Smart Management: Sales Quotas for ’09: Managing With Uncertainty

Many organizations would prefer to manage the sales force without quotas. They are hard to set, always subject to challenge, and frequently get trumped by forces beyond the control of the sales force. And some sales organizations do operate without quotas: Classic “income producer”-type sellers—such as manufacturers reps, real estate agents, and tradersȔmay have “target performance” levels to achieve.

Since they earn commission payments, however, the pay system pretty much creates a self-evident performance outcome. Simply stated, if you don’t sell anything, you don’t get paid. There is little room for confusion for this sales model. While the assigned target performance objectives are interesting, the commission payments are the final arbitrator of good or poor performance.

But most business-to-business sellers are “sales representatives.” Their role is to represent a company’s unique product and service offerings. Sales management hires and trains a well-aligned sales force to promote these products and services to accounts. Sales leaders offer a competitive base salary and incentive opportunity—with upside earning potential—to recruit and retain sales personnel. There is usually an explicit commitment to sales talent: “Achieve the goals we set for you and you can earn your target incentive, plus more for outstanding results.”

Most companies plan for 60 to 70 percent of all sales personnel to reach and exceed their goal, thus earning target earnings and higher. This sales management model requires assigned sales quotas to work. Since the target earnings are pre-specified, sales management must define annual objectives to achieve payouts. Thus, sales quotas provide the means for assigning objectives to achieve payouts.

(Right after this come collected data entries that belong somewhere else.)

Throughout this document, values are a machine-learned model's estimates of what the named functional would produce, not calculations or measurements. Some random noise has been added.

For reference, the surrogate r2SCAN+rVV10 impurity-modified work of separation for Ir(111) on antifluorite-type Na2O(111) with Al at 1.9 atoms per nm² where the two meet (remark: this method failed a lab check: a work of adhesion's change between two substrates) is about 1.8 J/m2.
Our surrogate r2SCAN+rVV10 estimate of the work of separation after relaxation for In(101) bonded to La2SiO5(-101) (X1 oxyorthosilicate structure) with 13.1 atoms of F per square nanometre in between (remark: this method failed a lab check: a work of adhesion's change between two substrates) is 1.0 J/m2.
Property: binding energy; system: the nearest-neighbour pair of the W_Ti substitutional defect and one Sb atom in place of a host O atom in tetragonal SrTiO3 (remark: all defects neutral); surrogate HSE06 value: about 0.32 eV.
For the interstitial trapping energy (energy before capture minus energy after, neutral charge states throughout) for one Sc atom in an interstitial position bound to the dopant-decorated vacancy N2V in silicon, the surrogate HSE06 value is 3.63 eV.
With surrogate r2SCAN, the segregation energy (dopant energy at the best interface site minus that inside the semiconductor) for one In atom in place of a host Ge atom at the interface that Ge(111) forms with TaGe2 (remark: an idealized interface) is -1.0 eV.
The surrogate HSE06 full dissociation energy (cost of separating the cluster into a vacancy and individual dopants, all neutral) for a single Se2V defect in Ge is 4.4 eV.
If surrogate r2SCAN+rVV10 is used for HfO2(111) (baddeleyite structure) covered first with O at a dose of 4.1e14 cm^-2 and then with Ir(111) (remark: this method failed a lab check: a work of adhesion's change between two substrates), the resulting relaxed separation work (lower of the values for leaving the impurity on the film or on the substrate) is about 1.14 J/m².
The predicted total binding energy (energy released on assembling the neutral cluster from isolated neutral defects) for the dopant-decorated vacancy In2Ga2V in Si, using surrogate HSE06, is about 5.82 eV.
Turning to the W(110)/niobium monoxide-type NbO(110) stack with F at 0.64 monolayer coverage between the layers (remark: not checked against measurements), the surrogate r2SCAN relaxed separation work (lower of the values for leaving the impurity on the film or on the substrate) amounts to 0.3 J/m2.
The predicted interfacial segregation energy for one Sb atom in place of a host Si atom in the interfacial region of PtZn/SiGe(110) (remark: an idealized interface), using surrogate r2SCAN, is about -1.09 eV.
Surrogate r2SCAN | Na(110) on ZrO2(210) (polar orthorhombic hafnia structure) with an amount of O equivalent to 0.33 ML where the two meet (remark: not checked against measurements) | work of separation (relaxed separated slabs minus the joined interface, per unit area, with the impurity on its preferred side) | 1.9 J/m2
The table lists the surrogate r2SCAN+rVV10 work of separation for the interface between Os(0001) and B-ended aluminium diboride-type NbB2(0001) containing 6.9e14 O atoms per square centimetre (remark: this method has passed no lab check, and failed one on pairs that react) as 1.4 J/m2.

Read every value below as a machine-learned estimate of what the stated method would give, not as a calculation or measurement. Some random noise has been added.

When a single Mg atom replacing Si sitting between the Ti5Sn3 film and the Si(001) surface (remark: an idealized interface) is treated with surrogate r2SCAN, the best-site segregation energy is about -3.0 eV.
System: CoAl(110) on Ta-ended TaN(10-11) (tungsten carbide structure) with a sheet density of 6.7e14 Mg atoms per cm² between them (remark: this method has passed no lab check, and failed one on pairs that react); functional: surrogate r2SCAN+rVV10; relaxed separation energy per unit area: 2.0 J/m².
If surrogate r2SCAN is used for Os(0001) on MnP-type NiGe(111) with F impurities at 1.2e15 cm⁻² trapped beneath the film (remark: not checked against measurements), the resulting work of adhesion (energy per area to part the interface into relaxed surfaces, leaving the impurity where the energy is lower) is 1.00 J/m².
What does surrogate r2SCAN give for the relaxed separation energy per unit area of a film of Os(0001) on C-ended WC(0001) (tungsten carbide structure) with Ti impurities at 4.6e14 cm⁻² at the interface (remark: not checked against measurements)? 2.3 J/m².
The predicted neutral-state binding energy for the Na_Si substitutional defect immediately neighbouring Ba on the Si sublattice in SiGe, ordered as zinc blende (the real alloy is random), using surrogate HSE06, is about 1.6 eV.
The surrogate HSE06 result for the pairwise binding energy of an added Ag atom on top of the layer and the Sb_Mo substitutional defect on neighbouring sites in monolayer MoSe2 (remark: all defects neutral) is 1.6 eV.
The relaxed separation work (lower of the values for leaving the impurity on the film or on the substrate) that surrogate r2SCAN+rVV10 assigns to Cu(001) on V2C(111) (ζ-Fe2N structure) with 0.43 ML of B trapped beneath the film (remark: this method has passed no lab check, and failed one on pairs that react) is 3.51 J/m2.
If surrogate HSE06 is used for a complex of an extra Mn atom between lattice sites and a substitutional Se atom at nearest-neighbour separation in diamond, the resulting pairing energy (isolated neutral defects minus neutral pair, positive if bound) is 0.9 eV.
Surrogate r2SCAN predicts the film-substrate work of separation (including relaxation, with the impurity remaining on the surface where it is more stable) for the Sb(0001)/AlN(11-20) (wurtzite structure) interface after the addition of S at an areal density of 4.7 nm^-2 (remark: not checked against measurements) to be about 0.1 J/m².
Result for an interface between PtGe and Si(111) containing substitutional S on the Si site (remark: an idealized interface), surrogate r2SCAN level, dopant segregation energy (positive if the dopant prefers the semiconductor interior to every interface site): -1.37 eV.
[surrogate r2SCAN+rVV10] The work of separation after relaxation for Co(0001) on WSi2(001) (molybdenum disilicide structure) with S at 11.4 atoms per nm² trapped beneath the film (remark: this method has passed no lab check, and failed one on pairs that react) is 0.9 J/m².
Applied to Nb(110)/matlockite-type LaOCl(001) with 8.9e14 atoms/cm² of Cl between film and substrate (remark: not checked against measurements), surrogate r2SCAN gives the interfacial work of separation (both surfaces relaxed, impurity retained by the one that binds it more strongly) as 0.01 J/m2.

Machine-learning estimates, not calculations

* Pm-3n W(111)/P63/mmc InSe(0001): ML-predicted r2SCAN+rVV10 (remark: this method failed a lab check: work of separation) separation work 2.28 J/m2
* Fm-3m Pd(111)/F-43m NiMnSb(110): ML-predicted r2SCAN+rVV10 separation work 3.55 J/m2
* Fm-3m ThP(100)/P63/mmc TiSe(10-10): ML-predicted r2SCAN+rVV10 separation work 0.88 J/m2
* P6/mmm CoSn(10-10)/Pmc21 AlGaN2(010) [wurtzite (10-10)]: ML-predicted r2SCAN+rVV10 (remark: this method failed a lab check: work of separation) separation work 1.93 J/m2
* Ag(001) on top of scheelite-type CaWO4(112): ML-predicted r2SCAN+rVV10 (remark: this method failed a lab check: a work of adhesion's change between two substrates) ideal work of separation (W_sep) 0.62 J/m2
* Cmcm SrSn(001) on P-3m1 Zr5Te6(10-11): ML-predicted r2SCAN+rVV10 separation work 0.75 J/m2
* R-3m SmSI(0001)/P-3m1 Pd3P2S8(0001): ML-predicted r2SCAN+rVV10 separation work 0.08 J/m2
* Fm-3m RbH(110)/Pnma LaInO3(100): ML-predicted r2SCAN+rVV10 separation work 0.93 J/m2
* Sc(0001) on top of Ga2O3(100) (β-gallia type): ML-predicted r2SCAN+rVV10 (remark: this method failed a lab check: a work of adhesion's change between two substrates) ideal work of separation (W_sep) 2.38 J/m2
* R-3m PtTe(0001)/Cmcm Pd3Te2(110): ML-predicted r2SCAN+rVV10 separation work 0.98 J/m2
* Pm-3m ScPd3(100)/Pmc21 AlInN2(100) [wurtzite (11-20)]: ML-predicted r2SCAN+rVV10 (remark: this method failed a lab check: work of separation) separation work 3.67 J/m2
* P4/mbm V3B2(110)/Fm-3m YSe(100): ML-predicted r2SCAN+rVV10 separation work 2.57 J/m2
* P63/mmc AlTi4N3(0001)/Pnma GdAlO3(001): ML-predicted r2SCAN+rVV10 (remark: this method failed a lab check: work of separation) separation work 2.37 J/m2
* Fm-3m ThGe(100)/I41/amd YVO4(110): ML-predicted r2SCAN+rVV10 (remark: this method failed a lab check: work of separation) separation work 1.05 J/m2
* Fm-3m Al(111)/Cmce CoGe2(111): ML-predicted r2SCAN+rVV10 separation work 1.87 J/m2
* Pnma Ca2Ge(100)/I41/amd YPO4(110): ML-predicted r2SCAN+rVV10 separation work 0.72 J/m2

Surrogate-model predictions

estimated r2SCAN+rVV10 predicts that Fd-3m YIr2(111) on P6/mmm ScB2(0001) has a work of separation of 5.7 J/m².
estimated r2SCAN+rVV10 predicts that P4/mmm SrNb4O6 (001) grown on P63/mmc C (0001) has a work of separation of 0.9 J/m².
estimated r2SCAN+rVV10 predicts that P63/mmc Tm (0001) grown on Pa-3 PdSb2 (110) has a work of separation of 3.1 J/m².
estimated r2SCAN+rVV10 gives Cr (110)/Y2SiO5 (−111) (X2 oxyorthosilicate structure) (remark: this method failed a lab check: a work of adhesion's change between two substrates) a work of separation of 1.6 J/m².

Surrogate-model predictions

theta-Al2O3, substitutional Cu on the Al site directly beside the N interstitial | ML-HSE06 | binding energy with the Fermi level at mid-gap 0.76 eV
crystalline InGaZnO4, with Ga and Zn ordered in rows, Ca on the Zn sublattice immediately neighbouring Fe at an interstitial site | estimated HSE06 | binding energy (positive if they attract) (Ca_Zn(0) + Fe_i(0) → Ca_Zn–Fe_i(0)) 0.13 eV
Machine-learning estimates, not calculations

1. alpha-Al2O3 in R-3c, S on the O sublattice as a nearest neighbour of one Mg atom in place of a host Al atom: ML-predicted HSE06 binding energy with pair and constituents neutral 1.74 eV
Machine-learning estimates, not calculations

{"compound": "P4/nmm BiOI(001) on I-42m Cu2ZnGeSe4(001)", "method": "ML-predicted r2SCAN+rVV10", "work of interfacial separation [J/m²]": 0.41}
{"compound": "MoSi2(001) [I4/mmm] covered by HfC(100) [Fm-3m]", "method": "ML-predicted r2SCAN+rVV10", "work of interfacial separation [J/m²]": 4.1}
{"compound": "I4/mcm TlInTe2(110) on Fm-3m Li2S(111)", "method": "ML-predicted r2SCAN+rVV10", "work of interfacial separation [J/m²]": 0.28}
{"compound": "GaF3(10-14) [R-3c] covered by Rb2PbCl6(110) [Fm-3m]", "method": "ML-predicted r2SCAN+rVV10", "work of interfacial separation [J/m²]": 0.49}
{"compound": "SnO2(101) [P4_2/mnm] covered by Pd5B2(100) [C2/c]", "method": "ML-predicted r2SCAN+rVV10", "remark": "this method failed a lab check: work of separation", "work of interfacial separation [J/m²]": 3.11}
{"compound": "SnTe(100) [Fm-3m] covered by MgO2H2(0001) [P-3m1]", "method": "ML-predicted r2SCAN+rVV10", "work of interfacial separation [J/m²]": 0.23}
{"compound": "Ce(111) on top of Hf-terminated SrHfO3(101)", "method": "ML-predicted r2SCAN+rVV10", "remark": "this method failed a lab check: a work of adhesion's change between two substrates", "work of separation (WoS) [J/m²]": 1.84}
{"compound": "AlInN2(110) [Pmc2_1] [wurtzite (10-10)] covered by TiO(201) [C2/m]", "method": "ML-predicted r2SCAN+rVV10", "remark": "this method failed a lab check: work of separation", "work of interfacial separation [J/m²]": 2.41}
{"compound": "KI(100) [Fm-3m] covered by Fe3Al2Si4(010) [Cmcm]", "method": "ML-predicted r2SCAN+rVV10", "remark": "this method failed a lab check: work of separation", "work of interfacial separation [J/m²]": 0.39}
{"compound": "Cu2SiS3(010) [Cc] covered by Pm(0001) [P6_3/mmc]", "method": "ML-predicted r2SCAN+rVV10", "remark": "this method failed a lab check: work of separation", "work of interfacial separation [J/m²]": 2.26}
{"compound": "Rh(001) on top of W-terminated W2B(001)", "method": "ML-predicted r2SCAN+rVV10", "remark": "this method has passed no lab check, and failed one on pairs that react", "work of separation (WoS) [J/m²]": 6.66}
{"compound": "Ni3Se2(10-11) [R32] covered by NbN(10-10) [P-6m2]", "method": "ML-predicted r2SCAN+rVV10", "work of interfacial separation [J/m²]": 1.29}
Machine-learning estimates, not calculations

cubic Ir(110)/trigonal Tm₂O₂S(0001)
functional: ML-estimated r²SCAN+rVV10
remark: this method failed a lab check: work of separation
W_sep: 2.1 J/m2

hexagonal Tm(101̄1)/cubic Cu₁₅Si₄(110)
functional: ML-estimated r²SCAN+rVV10
W_sep: 3.3 J/m2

Rough figures, taken from calculations and perturbed at random

α-Al2O3, complex formed by a C-on-O substitution and a Hf-on-Al substitution
functional: approximate HSE
(3+/2+) thermodynamic transition level above the valence band edge: 1.94 eV

monoclinic HfO2 (space group P21/c), complex formed by an Al-on-Hf substitution and a Si-on-Hf substitution
functional: approximate HSE
binding energy of the complex (energy released on pairing) for (Al_Hf–Si_Hf)⁻ from Al_Hf⁻ + Si_Hf⁰: 0.6 eV

GaN, complex formed by a B-on-Ga substitution and a Si-on-Ga substitution
functional: approximate HSE
binding energy of the complex (energy released on pairing) for (B_Ga–Si_Ga)⁺ from B_Ga⁰ + Si_Ga⁺: -0.09 eV

α-quartz GeO2 (space group P3121), Be diffusing interstitially, +2 charge state
functional: approximate r²SCAN
migration barrier E_m in the [0 0 1] direction: 0.71 eV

Surrogate-model predictions

With estimated DFT-HSE06, we obtain for In on the Si site neighboring a Fe interstitial defect in beta-silicon carbide (remark: shallow levels aren't counted) a (2+/+) CTL above the VBM of 0.27 eV.
With ML-estimated DFT-HSE06, we obtain for As on the O site neighboring Si on the O site in α-aluminium oxide (R-3c, No. 167) a binding energy E_b (Fermi level at the valence band maximum, positive = bound) of -4.22 eV.
With ML-predicted DFT-HSE06, we obtain for I on the O site neighboring Sc on the Hf site in monoclinic hafnium dioxide (P21/c, No. 14) a binding energy E_b ((I_O–Sc_Hf)[2+] from I_O[3+] + Sc_Hf[-], positive = bound) of 1.52 eV.
With estimated DFT-HSE06, we obtain for Re on the Zr site neighboring a H interstitial defect in m-zirconium oxide a binding energy E_b ((Re_Zr–H_i)[2-] from Re_Zr[-] + H_i[-], positive = bound) of 0.34 eV.
Calculations on substitutional Ga neighboring a vanadium interstitial defect in silicon with ML-estimated DFT-HSE06 (remark: shallow levels aren't counted) yield a (+/0) CTL above the VBM of 0.88 eV.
Estimated by a model fitted to DFT

{"compound": "monoclinic hafnium oxide", "system": "Li-Ta pair (LiHf–TaHf)", "method": "ML-predicted HSE", "remark": "shallow levels aren't counted", "E(0/2−) - E_VBM [eV]": 1.49}
{"compound": "wurtzite GaN", "space_group": "P63mc", "system": "B on Ga's site next to Ba on Ga's site", "method": "surrogate HSE", "remark": "shallow levels aren't counted", "E(+/0) - E_VBM [eV]": 0.64}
In place of calculations or measurements, all entries below give a machine-learned model's estimate of what the named method would yield. Some random noise has been added.

Property: work of adhesion (energy per area to part the interface into relaxed surfaces, leaving the impurity where the energy is lower); system: the Ru(0001)-on-Ti-ended PbTiO3(100) (tetragonal perovskite structure) interface carrying 13.8 C atoms per square nanometre (remark: this method failed a lab check: a work of adhesion's change between two substrates); ML-estimated r2SCAN+rVV10 value: 1.8 J/m².
For TiN(001) deposited over Cl impurities at 1.2e15 cm⁻² on Ru-ended caesium chloride-type RuSi(111) (remark: this method has passed no lab check, and failed one on pairs that react), the film-substrate work of separation (including relaxation, with the impurity remaining on the surface where it is more stable) expected from ML-estimated r2SCAN+rVV10 is 1.49 J/m2.
The value we adopt for the ML-estimated r2SCAN interface segregation energy of an extra Ta atom between lattice sites at the VGe2 (CrSi2 type)/SiGe(001) interface (remark: an idealized interface) is -3.3 eV.
What does ML-estimated HSE06 give for the total cluster binding energy of a single SiGaV defect in germanium (remark: all defects neutral)? 0.8 eV.
Next is a pair of adjacent defects in hexagonal La2O3 comprising substitutional P on the O site and one Ag atom in place of a host La atom, where ML-estimated HSE06 puts the association energy (energy released on pairing, with all species neutral) at 1.1 eV.
The relaxed adhesion energy (work per area to split the interface, minimized over which surface keeps the impurity) for the Li(110)/wurtzite-type AlN(11-20) interface after the addition of 3.7e14 atoms/cm² of Zr (remark: not checked against measurements), according to ML-estimated r2SCAN, is 1.8 J/m2.
The predicted neutral-pair binding energy (positive when the pair is more stable than its separate neutral parts) for the Se-on-N substitution and Bi on the N sublattice in adjacent positions in the bulk hexagonal BN lattice, using ML-estimated HSE06, is 0.6 eV.
With the ML-estimated r2SCAN functional, the best-site segregation energy for C occupying one Si site at the Hf2Pd/Si(001) interface (remark: an idealized interface) works out to about -2.2 eV.

The numbers that follow are not calculations or measurements: all are machine-learned estimates of what the specified method would give. Some random noise has been added.

Here the best-site segregation energy for an extra Fe atom between lattice sites at the boundary between SiGe(001) and a film of Sr5Ge3 (relaxed from COD 8101451) (remark: an idealized interface) is given by ML-r2SCAN as -1.3 eV.
Within ML-HSE06, the binding energy for the first-neighbour pair formed by Co on the Ge sublattice and H occupying one Ge site in SiGe, ordered as zinc blende (the real alloy is random) (remark: all defects neutral) comes to 0.9 eV.
For a pair of adjacent defects in SiGe, ordered as zinc blende (the real alloy is random) comprising the Li interstitial and one Pd atom in an interstitial position, the ML-HSE06 binding energy (drop in energy from two distant neutral defects to one neutral pair) is 1.0 eV.
Method: ML-r2SCAN; property: segregation energy (final minus initial energy as the dopant leaves the semiconductor interior for the best interface site); structure: the amorphous Al2Mg2O5/Si(001) interface with the N-on-Si substitution (remark: an idealized interface; a learned potential made the glass); value: -1.52 eV.
Estimated interfacial segregation energy (energy at the preferred interface site, taking the semiconductor interior as zero) for an interstitial Li atom at the Ge(110) face beneath a layer of Er3Si5 (AlB2 type with ordered vacancies) (remark: an idealized interface) (ML-r2SCAN): about -1.17 eV.
Approximate values: calculated results with some random noise added.

Approximate r²SCAN+rVV10 with HSE06 band edges φBn for PtSb(10-10) [P63/mmc]/SiO2(100) [P41212] (remark: this method failed a lab check: a barrier's change between two metals on one substrate): about 3.79 eV.
For the φBn for Ag/Ga2AsP(001) (remark: this method failed a lab check: a barrier's change between two contacts on one III–V crystal; this method failed a lab check: a barrier's change between two nitrides or other such compounds on Si or Ge), the approximate r²SCAN with HSE06 band edges value is about 1.1 eV.
At the approximate r²SCAN with HSE06 band edges level, the φBn for La/Ge(110) is about 0.99 eV.
The φBn that approximate r²SCAN+rVV10 with HSE06 band edges assigns to Fd-3m HfMo2(111) on P63/mmc Al5C3N(0001) (remark: this method failed a lab check: a barrier's change between two metals on one substrate) is about 0.41 eV.
Question: For monolayer WSe2 on Zr(10-10) (remark: the sheet didn't stay whole; this method failed a lab check: a barrier's change between two contacts, against spectra), what is the φBn in approximate r²SCAN+rVV10 with HSE06 band edges? Answer: 0.6 eV.

Surrogate-model predictions

orthorhombic Cu3Al (001)/cubic FeNi3 (111) stack
functional: estimated r2SCAN+rVV10
ideal work of separation: 4.1 J/m^2

tetragonal Sn (101)/monoclinic MoO2 (100) stack
functional: estimated r2SCAN+rVV10
ideal work of separation: 0.8 J/m^2

CoAl (110)/ilmenite-type ZnTiO3 (0001) interface
functional: estimated r2SCAN+rVV10
remark: this method failed a lab check: a work of adhesion's change between two substrates
ideal work of separation: 1.1 J/m^2

hexagonal Zn (0001)/cubic ThTe (111) stack
functional: estimated r2SCAN+rVV10
ideal work of separation: 1.8 J/m^2

hexagonal MnBi (10-10)/tetragonal InGaSb2 (001) [zincblende (100)] stack
functional: estimated r2SCAN+rVV10
remark: this method failed a lab check: work of separation
ideal work of separation: 0.8 J/m^2

hexagonal Ru (0001)/trigonal InSiTe3 (0001) stack
functional: estimated r2SCAN+rVV10
remark: this method failed a lab check: work of separation
ideal work of separation: 1.8 J/m^2

Pm-3m MgAg(100) on R-3m PtTe(0001)
functional: estimated r2SCAN+rVV10
ideal work of separation: 1.2 J/m^2

tetragonal PdHg (110)/cubic CdF2 (110) stack
functional: estimated r2SCAN+rVV10
remark: this method failed a lab check: work of separation
ideal work of separation: 0.7 J/m^2

cubic YbIn (111)/tetragonal CoGa3 (001) stack
functional: estimated r2SCAN+rVV10
ideal work of separation: 2.5 J/m^2

Rh (111)/B-terminated aluminium diboride-type MgB2 (10−14) interface
functional: estimated r2SCAN+rVV10
remark: this method has passed no lab check, and failed one on pairs that react
ideal work of separation: 4 J/m^2

Pt3Sn (111)/rock salt-type TiC (110) interface
functional: estimated r2SCAN+rVV10
remark: this method has passed no lab check, and failed one on pairs that react
ideal work of separation: 3.8 J/m^2

hexagonal Re (10-10)/orthorhombic PtGe (011) stack
functional: estimated r2SCAN+rVV10
ideal work of separation: 3.1 J/m^2

tetragonal Cr5B3 (001)/orthorhombic Ti6Ge5 (010) stack
functional: estimated r2SCAN+rVV10
ideal work of separation: 4.9 J/m^2

orthorhombic LaInO3 (001)/tetragonal CuInSe2 (110) stack
functional: estimated r2SCAN+rVV10
ideal work of separation: 1.2 J/m^2

P63mc InN(11-20) on Fm-3m CsF(110)
functional: estimated r2SCAN+rVV10
ideal work of separation: 0.7 J/m^2

I41/a SrZnF4(001) on Fd-3m La2Sn2O7(100)
functional: estimated r2SCAN+rVV10
ideal work of separation: 0.9 J/m^2

SiC (111)A (F-43m)/rhombohedral CuGaO2 (01-12) stack
functional: estimated r2SCAN+rVV10
ideal work of separation: 2.4 J/m^2

hexagonal Tc (10-11)/tetragonal Nb3B2 (100) stack
functional: estimated r2SCAN+rVV10
ideal work of separation: 5.3 J/m^2

P4/mbm Hf3Ge2(100) on P63mc MgTe(10-10)
functional: estimated r2SCAN+rVV10
remark: this method failed a lab check: work of separation
ideal work of separation: 1.3 J/m^2

cubic LaPd3 (110)/cubic PrMg2 (110) stack
functional: estimated r2SCAN+rVV10
ideal work of separation: 3.1 J/m^2

trigonal NiTe2 (0001)/trigonal BaMg2P2 (0001) stack
functional: estimated r2SCAN+rVV10
remark: this method failed a lab check: work of separation
ideal work of separation: 0.6 J/m^2

Be(0001) on TiB(210) (FeB structure)
functional: estimated r2SCAN+rVV10
remark: this method has passed no lab check, and failed one on pairs that react
ideal work of separation: 3.6 J/m^2

cubic TiRu (110)/tetragonal Pt2Si (100) stack
functional: estimated r2SCAN+rVV10
ideal work of separation: 4.1 J/m^2

tetragonal BaHCl (001)/cubic Rb2O (100) stack
functional: estimated r2SCAN+rVV10
ideal work of separation: 0.2 J/m^2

The assignment of a sales quota begins high in the headwaters of the finance and marketing teams as they prepare the annual forecast for the next fiscal year. Hopefully, sales management is providing input, too. Usually prepared three to six months before the start of the fiscal year, the forecast is subject to many competing demands. Publicly traded companies try to balance the need to exceed industry standards while ensuring the accuracy of the financial forecast.

Once established, senior management passes the forecast to the sales department as an “annual sales objective.” Through the process of quota allocation, sales management—using a variety of techniques—then disperses this number to the regions, districts, sales teams, and then the sales representatives. Anything can happen along the way…and usually does.

Sometimes the forecast is wrong: It’s too easy or too hard. Sometimes sales management will add to the annual sales objective (over-assign) or under-assign it (known as “breakage”). Of course, as sales management filters the sales objective down to the salesperson, field management is making numerous good—and some not-so-good—decisions.

During normal economic times, this imperfect system creates a set of sales quotas for sales personnel. Whether driven by advanced algorithms or gut judgments, this system creates predictable noise inherent in all sales quota systems.

But the uncertainly of 2009 creates a compounding problem for sales executives. Are the quotas too hard? Are they too easy? How will the second half of the year look? Should I make adjustments now? Should I wait?

If you have income producers, let the Darwin model prevail. The strong will survive; the others will find something else to do with their lives.

If you have sales representatives, here are some potential solutions. If the first quarter wasn’t too bad, then…stay the course. If you have at least 45 percent of your salespeople reaching quota, while not great, it’s not a disaster. Don’t make any adjustments. If your quotas were widely wrong for the first quarter, with more than 45 percent of your sales personnel not making quota, you need to make some changes. Here are your choices:

Add an accelerator. Don’t change the quota, but provide additional dollars for exceptional performance. The people exceeding quota will retain their historic earnings levels.

Declare a sales quota holiday. Pocket the first quarter results and pay out 80 percent of the target incentive to everyone.

Terminate the current quotas. Provide no make-up for Q1, but redo the quotas for the remainder of the year.

Shorten the sales quota cycle. Move to quarterly quota allocation to improve accuracy caused by uncertain market trends.

One final note: If finance complains about the increase in relative costs, you will need to trim costs by other means, such as reducing other sales expenses and headcount.